▶ _Document segment_:

See vmemmap_remap_reuse rename suggestion below.  I would suggest reuse
be dropped from the name here and just be called 'vmemmap_remap_pte'.

> +{
> +	/*
> +	 * Make the tail pages are mapped with read-only to catch
> +	 * illegal write operation to the tail pages.
> +	 */
> +	pgprot_t pgprot = PAGE_KERNEL_RO;
> +	pte_t entry = mk_pte(walk->reuse, pgprot);
> +	struct page *page;
> +
> +	page = pte_page(*pte);
> +	list_add(&page->lru, walk->vmemmap_pages);
> +
> +	set_pte_at(&init_mm, addr, pte, entry);
> +}
> +
> +/**
> + * vmemmap_remap_reuse - remap the vmemmap virtual address range

My original commnet here was:

Not sure if the word '_reuse' is best in this function name.  To me, the name
implies this routine will reuse vmemmap pages.  Perhaps, it makes more sense
to rename as 'vmemmap_remap_free'?  It will first remap, then free vmemmap.

But, then I looked at the code above and perhaps you are using the word
'_reuse' because the page before the range will be reused?  The vmemmap
page at offset VMEMMAP_TAIL_PAGE_REUSE (-1).

> + *                       [start, start + size) to the page which
> + *                       [start - PAGE_SIZE, start) is mapped.

▶ _Required action 1_:
In the code review comment, what name does the reviewer originally propose as a replacement for 'vmemmap_remap_reuse'?
▶ _Required action 2_:
List every function that the quoted code in the code review comment calls.

▶ _Available data_:
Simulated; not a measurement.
{"formula": "Na3ScNp2Se6", "space_group": "C2/m", "property": "effective masses", "method": {"name": "r²SCAN+rVV10 without spin–orbit coupling or phonons, as the bare bands' conductivity masses, averaged over each edge's carriers at 300 K", "program": "The DFT code and BoltzTraP2 26.3.1", "known_error": "We have no test on magnets or on f bands, whose masses depend strongly on the functional."}, "notes": ["A carrier's mass is the harmonic mean over directions.", "The distance to the next band is the least at one k-point, among the states within 0.1 eV of the edge.", "A density-of-states mass is that of one band with both spins which would hold as many carriers.", "The moments are held in their order, which a real crystal may have lost at 300 K. Another order, even of nearly the same energy, can halve or double a heavy mass.", "In reality an actinide's 5f bands are much changed by spin–orbit coupling and by correlation, which are left out, so the figures for any edge that is made of them are only a rough guide.", "Coordinates of k are in the reciprocal axes of the conventional cell.", "The remaining notes are on the crystal's structure and ground state.", "A partly filled 5f shell has several states in r²SCAN, and a calculation can end in one that is up to 0.1 eV per atom above the lowest, with another gap and another ranking of the magnetic orders.", "The ground state's moments on neptunium are the spins alone, without the orbital moments that spin–orbit coupling brings. The real moments on neptunium, and their order, may be quite different, or they may vanish.", "r²SCAN puts the filled 5f levels of neptunium too high and the empty ones too low, so the real gap may be much wider than r²SCAN's.", "With spin–orbit coupling a gap in r²SCAN+rVV10 is usually too narrow, so it needn't be nearer the real one than the gap without.", "r²SCAN+rVV10 can choose the wrong magnetic order, or give one to a crystal that really has none."], "caution": "Some of these results are doubtful; see the notes after them.", "structure": {"cell": {"a": 7.164, "b": 12.412, "c": 7.237, "beta": 109.36}, "sites": [["Na", "2a", 0, 0, 0], ["Na", "4g", 0, 0.3307, 0], ["Sc", "2d", 0, 0.5, 0.5], ["Np", "4h", 0, 0.1663, 0.5], ["Se", "4i", 0.2627, 0, 0.731], ["Se", "8j", 0.2351, 0.3423, 0.7323]], "relaxed_in": "r²SCAN+rVV10", "starting_structure": "a calculated one from the Alexandria database"}, "values": {"electron_mass_mₑ": 0.43, "electron_masses_by_direction_mₑ": {"along b": 0.33, "at 2° from a": 0.37, "at 2° from the normal to the ab plane": 0.83}, "electron_density_of_states_mass_mₑ": 0.66, "effective_density_of_conduction_states_at_300_K_per_cm3": 1.3e+19, "conduction_bottom_at": "zone-boundary point k = (0, 1, 0)", "distance_to_the_next_conduction_band_of_its_spin_eV": 0.37, "distance_to_the_conduction_bottom_of_the_other_spin_eV": 0.33, "hole_mass_mₑ": 0.86, "hole_masses_by_direction_mₑ": {"along b": 0.57, "along a": 0.61, "normal to the ab plane": 12}, "hole_density_of_states_mass_mₑ": 1.2, "effective_density_of_valence_states_at_300_K_per_cm3": 3.1e+19, "valence_top_at": "Γ", "distance_to_the_next_valence_band_of_its_spin_eV": 0.0, "distance_to_the_valence_top_of_the_other_spin_eV": 1.65}, "ground_state": {"method": "r²SCAN+rVV10", "program": "dft", "energy_above_hull_meV_per_atom": 14, "magnetic_order": "ferromagnetic"}, "notes_on_the_results": {"notes": ["The gap of these bands, 0.50 eV, is well under HSE06's, 1.35, so their edges may be other states than the real ones, or have other shapes.", "The remaining notes are on the crystal's structure and ground state.", "The gap depends on the magnetic order: on the k-points of the final runs in r²SCAN+rVV10, an order with opposed spins at +1.6 meV per Np has a gap about 0.4 eV wider than the given order's."]}, "run_times": {"this_property": ["r²SCAN+rVV10 single point with band energies, 6 runs (12 atoms, 180 k-points, spin-polarised): from 81 s (bands at 289 k-points) to 2.7 min (bands at 320 k-points) on 16 vCPUs (Intel Xeon), summing to 13 min.", "BoltzTraP2, band interpolation and Boltzmann transport (12 atoms, 7 bands, 707 irreducible k-points): 25 s on 4 vCPUs (AMD EPYC).", "Together these used 3.5 vCPU-hours."]}}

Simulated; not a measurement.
{"formula": "CuZrNS", "space_group": "R-3m", "property": "lattice thermal conductivity", "of": {"temperature_K": 300}, "method": {"name": "the phonons' Boltzmann equation with three-phonon, four-phonon and isotope scattering, and wave-like tunnelling between branches, on forces from r²SCAN", "program": "The DFT code, phono3py 4.13 and FourPhonon 1.3, with our own scripts for the force constants", "known_error": "In our test of r²SCAN near 300 K on 7 crystals with such strongly damped phonons, it was typically a factor of 1.4 from the measured value, and mostly too low."}, "notes": ["The crystal is taken as perfectly ordered, and any mixing of its elements on one kind of site, as in a solid solution, would usually lower the conductivity, and greatly if their masses differ widely.", "The conductivity is a mean over directions, for the perfect lattice as it is at 0 K, whether or not that survives to this temperature.", "The force constants were fitted to the forces in 108 randomly displaced supercells, with Born charges found by perturbation theory with r²SCAN.", "The strongest bonds set the cubic forces' share, which says little of a loosely held atom.", "The carriers' medians are weighted by the heat that each mode carries, and that of the free path needn't be the product of the other two. These medians follow whichever modes still carry the heat, so more scattering can raise them.", "Branches are counted from the lowest at each wavevector.", "The phonons' mesh has 1,521 wavevectors, and a listed mode's share of the heat is that of all its equivalent wavevectors together. The modes nearest Γ also stand for the longer waves that the mesh misses, so their shares, and those of the lowest frequencies, depend on the mesh. The four-phonon rates are sampled at random, so the lifetime and share of a mode that is scattered mostly that way can be far off.", "Tunnelling between branches is in the conductivity, and is left out of the shares of the heat and of the medians.", "Wavevectors q are in the reciprocal axes of the conventional cell.", "The remaining notes are on the crystal's structure and ground state.", "r²SCAN puts Cu's and Ag's filled d levels too high, so such a compound's gap is typically 0.6 to 1.1 eV too narrow, and can close."], "caution": "Some of these results are doubtful; see the notes after them.", "values": {"conductivity_W_per_m_K": 3.1, "conductivity_by_axis_W_per_m_K": {"a": 3.6, "b": 3.6, "c": 2.1}, "isotopically_pure_conductivity_W_per_m_K": 3.2, "conductivity_in_100_nm_grains_W_per_m_K": 2.5, "conductivity_by_axis_within_one_100_nm_grain_W_per_m_K": {"a": 3.0, "b": 3.0, "c": 1.6}, "frequency_below_which_heat_is_carried_in_100_nm_grains_cm-1": {"50%": 103, "90%": 448}, "percent_of_heat_by_the_lowest_three_branches_in_100_nm_grains": 40, "lattice_thermal_diffusivity_mm2_per_s": 1.3, "isochoric_heat_capacity_MJ_per_m3_K": 2.46, "heat_carriers": {"median_free_path_nm": 10, "median_speed_km_per_s": 2.8, "median_lifetime_ps": 4.0, "percent_of_heat_capacity_that_carries_half_the_heat": 1.4}, "frequency_below_which_heat_is_carried_cm-1": {"50%": 81, "90%": 376}, "percent_of_heat_by_frequency_cm-1": {"0 to 50": 33, "50 to 100": 24, "100 to 150": 13, "150 to 200": 9, "200 to 250": 6, "250 to 300": 4, "300 to 350": 0, "350 to 400": 1, "400 to 450": 2, "450 to 500": 4, "over 500": 4}, "percent_of_heat_by_branch": {"1": 15, "2": 16, "3": 19, "4": 6, "5": 6, "6": 2, "7 to 24": 35}, "modes_that_carry_the_most_heat": [{"branch": 3, "at": "q = (1/13, 0, 0)", "equivalent_wavevectors": 6, "frequency_cm-1": 49, "speed_km_per_s": 5.6, "lifetime_ps": 12, "percent_of_heat": 3.9}, {"branch": 3, "at": "q = (0, 1/13, 1/3)", "equivalent_wavevectors": 6, "frequency_cm-1": 56, "speed_km_per_s": 5.7, "lifetime_ps": 12, "percent_of_heat": 3.7}, {"branch": 1, "at": "q = (1/13, 0, 0)", "equivalent_wavevectors": 6, "frequency_cm-1": 23, "speed_km_per_s": 2.8, "lifetime_ps": 44, "percent_of_heat": 3.6}, {"branch": 3, "at": "q = (0, 0, 1/3)", "equivalent_wavevectors": 2, "frequency_cm-1": 24, "speed_km_per_s": 6.2, "lifetime_ps": 52, "percent_of_heat": 2.8}, {"branch": 3, "at": "q = (1/13, 0, 1/3)", "equivalent_wavevectors": 6, "frequency_cm-1": 53, "speed_km_per_s": 5.5, "lifetime_ps": 8.6, "percent_of_heat": 2.3}, {"branch": 1, "at": "q = (1/13, 0, 1/3)", "equivalent_wavevectors": 6, "frequency_cm-1": 27, "speed_km_per_s": 3.0, "lifetime_ps": 25, "percent_of_heat": 2.0}, {"branch": 2, "at": "q = (1/13, 0, 1/3)", "equivalent_wavevectors": 6, "frequency_cm-1": 30, "speed_km_per_s": 3.2, "lifetime_ps": 21, "percent_of_heat": 2.0}, {"branch": 2, "at": "q = (1/13, 0, 0)", "equivalent_wavevectors": 6, "frequency_cm-1": 28, "speed_km_per_s": 3.5, "lifetime_ps": 14, "percent_of_heat": 1.8}], "heat_capacity_weighted_anharmonic_linewidth_percent_of_frequency": 5.7, "cubic_forces_at_classical_thermal_displacements_percent_of_harmonic": 16, "four_phonon_percent_of_heat_carrying_phonons_scattering": 18, "tunnelling_percent_of_conductivity": 7}, "structure": {"cell": {"a": 3.666, "c": 29.365}, "sites": [["Cu", "6c", 0, 0, 0.1913], ["Zr", "6c", 0, 0, 0.3773], ["N", "6c", 0, 0, 0.304], ["S", "6c", 0, 0, 0.1091]], "relaxed_in": "r²SCAN", "starting_structure": "a calculated one from the Alexandria database"}, "ground_state": {"method": "r²SCAN", "program": "dft", "energy_above_hull_meV_per_atom": 43, "magnetic_order": "none"}, "notes_on_the_results": {"notes": ["The conductivity would be 28% higher without four-phonon scattering, and 2% lower in the relaxation-time approximation.", "Our own correction for the longest sound waves, which phono3py's mesh samples poorly, gives 10% of the conductivity.", "The grains' walls are taken to scatter every phonon. The conductivity in grains includes 0.22 W/(m K) of tunnelling, which was calculated again with the walls' scattering added to the modes' widths. The values by axis within one grain include tunnelling.", "Tunnelling isn't calculated again for the mean values without four-phonon scattering and with one isotope of each element, but is held at 0.21 W/(m K).", "By the fitted force constants, the lowest optical mode at Γ is 86 cm⁻¹, moving the atoms mostly perpendicular to c, with 51% of its kinetic energy on Cu and 40% on Zr; and the lowest mode of the waves that double the cell, at q = (0, 0, 3/2), is 49 cm⁻¹, moving the atoms mostly perpendicular to c, with 77% of its kinetic energy on Zr and 10% on N. A mode can be low because its atoms are heavy, so these shares needn't show which atom is held most loosely.", "At 300 K its phonons are strongly damped. Heat then also shifts their frequencies, which is left out, and can change the value by a third or more.", "A separate calculation of its harmonic spectrum, by frozen waves, found no imaginary mode at its own wavevectors."]}, "run_times": {"this_property": ["Drawing of randomly displaced supercells: 1 s on 4 vCPUs (AMD EPYC).", "r²SCAN single point, 88 runs: from 14 s (24 atoms, 20 k-points) to 32 s (32 atoms, 18 k-points) on 4 vCPUs (AMD EPYC), summing to 35 min.", "r²SCAN single point, 24 runs: from 6 s (32 atoms, 20 k-points) to 17 s (40 atoms, 20 k-points) on 16 vCPUs (AMD EPYC), summing to 4.6 min.", "r²SCAN DFPT permittivity and Born charges with their ground state (8 atoms, 242 k-points, further k-points of its own for the field's response): 15 s on 16 vCPUs (AMD EPYC).", "phono3py and FourPhonon, phonon Boltzmann transport with three-phonon scattering and randomly sampled four-phonon processes, after a fit of force constants to given forces (8 atoms, 1,521 three-phonon q-points): 2.6 min on 16 vCPUs (Intel Xeon).", "Together these used 4.3 vCPU-hours."]}}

▶ _Your response 1_:
'vmemmap_remap_free'

▶ _Your response 2_:
mk_pte, pte_page, list_add, set_pte_at